> **TEXT UNDER STUDY**:
--- START ---
At various times, Christoff and Inglese were Galexa board members. Christoff invested money in the company, receiving a note to secure the debt (the “Note”). The Note was secured by some intellectual property (the “IP”). The IP belonged to Galexa. But Inglese developed the IP and thought it was his. So he took control of Galexa, created Northstar, and transferred the IP to the new entity (or himself). Then, Northstar competed with Galexa. Through other conduct, Inglese breached some fiduciary duties. If that wasn't enough, after resigning from Galexa, Inglese hacked into its website and data storage- damaging the company's ability to operate.
With the pleadings closed, Defendants want judgment on Count 3. That claim seeks to declare Galexa owns the IP. Defendants say the Court cannot make the declaration because it requires factual findings and (aside from that) the relief is duplicative.
--- END ---
> **WORK TO BE COMPLETED**:
In the excerpt on the Galexa dispute, what does Count 3 seek to declare?

> **EXTRACTED DATA**:
--- START ---
DFT results

Within DFT-r2SCAN, crystalline Os3Ta on amorphous HfSiO4 (remark: a learned potential made the glass; this method failed its lab check) is found to have an effective work function of 4.778 eV.
largely disordered Y on amorphous HfSiO4 with 7 O/nm² between them was studied in DFT-r2SCAN (remark: a learned potential made the glass; this method failed its lab check), where its effective work function equals 3.635 eV.
Within DFT-r2SCAN, crystalline Ti3Cd deposited on a-ZrO2 (remark: a learned potential made the glass; this method failed its lab check) is found to have an effective work function of 3.601 eV.
largely disordered HfLu on amorphous HfO2 with 7 O/nm² between them was studied in DFT-r2SCAN (remark: a learned potential made the glass; this method failed its lab check), where its effective work function equals 3.314 eV.
crystalline AlRu deposited on a-Al2O3 was studied in DFT-r2SCAN (remark: a learned potential made the glass; this method failed its lab check), where its effective work function equals 4.426 eV.
Within DFT-r2SCAN, largely disordered CaCd deposited on a-Al2O3, with 2 O/nm² at the interface (remark: a learned potential made the glass; this method failed its lab check) is found to have an effective work function of 3.025 eV.
Ag3Ta deposited on a-HfO2 was studied in DFT-r2SCAN (remark: a learned potential made the glass; this method failed a lab check: effective work function on HfO₂), where its effective work function equals 3.894 eV.
Within DFT-r2SCAN, crystalline PtRu deposited on a-HfO2, with 2 O/nm² at the interface (remark: a learned potential made the glass; this method failed its lab check) is found to have an effective work function of 5.148 eV.
Within DFT-r2SCAN, Ti3Tc deposited on a-Al2O3 (remark: a learned potential made the glass; this method failed a lab check: effective work function on HfO₂) is found to have an effective work function of 3.768 eV.
crystalline WZn deposited on a-HfO2 was studied in DFT-r2SCAN (remark: a learned potential made the glass; this method failed its lab check), where its effective work function equals 3.937 eV.
Within DFT-r2SCAN, CuGa deposited on a-HfSiO4 (remark: a learned potential made the glass; this method failed a lab check: effective work function on HfO₂) is found to have an effective work function of 4.241 eV.
crystalline NbTaN2 on amorphous HfSiO4 with 2 O/nm² between them was studied in DFT-r2SCAN (remark: a learned potential made the glass; this method failed its lab check), where its effective work function equals 4.243 eV.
--- END ---
> **RESULT**:
Count 3 seeks to declare that Galexa owns the IP.